News. We here at The Journal didn't have time to get into the nature of Patreon's recent fee changes and the vocal outcry that followed in its wake before Patreon announced that they weren't going to change the fee structure after all. They're still going to have to do something--you know, to make that money--but what that is will be determined at a later, unspecified, date.
Reviews & Sundry. While Scott Adams stopped being a joke worth making a long time ago, I'm a sucker for didn't-see-that-coming thinkpieces on comics from publications that don't normally do them, and this Awl piece on Dilbert doesn't disappoint.
Somewhere along the way, Scott Adams became incapable of seeing the world clearly. He cannot see that he has made the antagonist of his cartoon the protagonist. He cannot see that some of the reasons that he thought Trump would be a good president—i.e., could become a thorough expert on any geopolitical subject after an hour-long briefing—are some of the exact same barbs that he launched at management culture in the legacy-building peak of his satire. He cannot see the irony in suddenly yoking his reputation to a man whose signature move—before, during, and probably after his presidency—is abusing and then firing his own employees.

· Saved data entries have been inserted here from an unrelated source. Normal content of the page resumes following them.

Compound  Space group  Case  Functional  Remark  Result
Ti2Ru5Al3  P-1  point defect Fe_{Al} (site 1 of 2), 1 of 9 replaced  PBEsol  -  density of states within about 0.4 eV of the Fermi level 0.596 states/eV per atom; spin polarisation near the Fermi level 0.82 %; net spin moment of the cell 2.799 μB; largest spin moment on one atom 2.502 μB
Ca3YAl8  P3m1  -  HSE06  -  density of states within about 0.4 eV of the Fermi level 0.438 states/eV per atom
ordered YSi1.5Ge1.5  C2/m  -  r2SCAN  -  lattice constant a 21.06 Å; lattice constant b 3.926 Å; lattice constant c 7.680 Å; density 5.019 g/cm³; mean distance to the nearest neighbour 2.536 Å; β of the conventional cell 90.03 °
V5RuSi2  P-4m2  point defect Al_{Si}, 1 of 8 replaced  r2SCAN  -  substitution energy 1.1 eV
AgInZrTe3  P21/m  -  PBEsol  -  formation energy -0.5 eV per atom
AgCuGeSe3  Cc  (010) surface, 6.0 Å film  r2SCAN  -  mean distance to the nearest neighbour 2.392 Å; distance between the film's outermost nuclei 4.771 Å; shortest distance between two atoms 2.323 Å
Ag2TeSe4  Pbam  Sb substituting for Se (2-fold site), 1 in 16  r2SCAN+SOC  doubtful: it includes the strain energy of another functional's geometry  substitution energy -0.4 eV
La2Se3  R-3c  (0001) face, t_film = 13.0 Å  r2SCAN  -  electron affinity 4.5 eV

One can't, in good conscience, mention Dilbert with throwing out a plug for this old back and forth between Kim Thompson & the rest of the world regarding Dilbert--so here that very plug is.
There's only 145 of us reading the Noah Van Sciver's serialization of Fante Bukowski comics on Twitter at the time of this writing, which means there's only 145 people keeping up with some Mech-level funny. You know what to do.
I hadn't seen all these fake comic covers by Alex Degen before, maybe you have, but you didn't tell me about them, so nice job being a friend.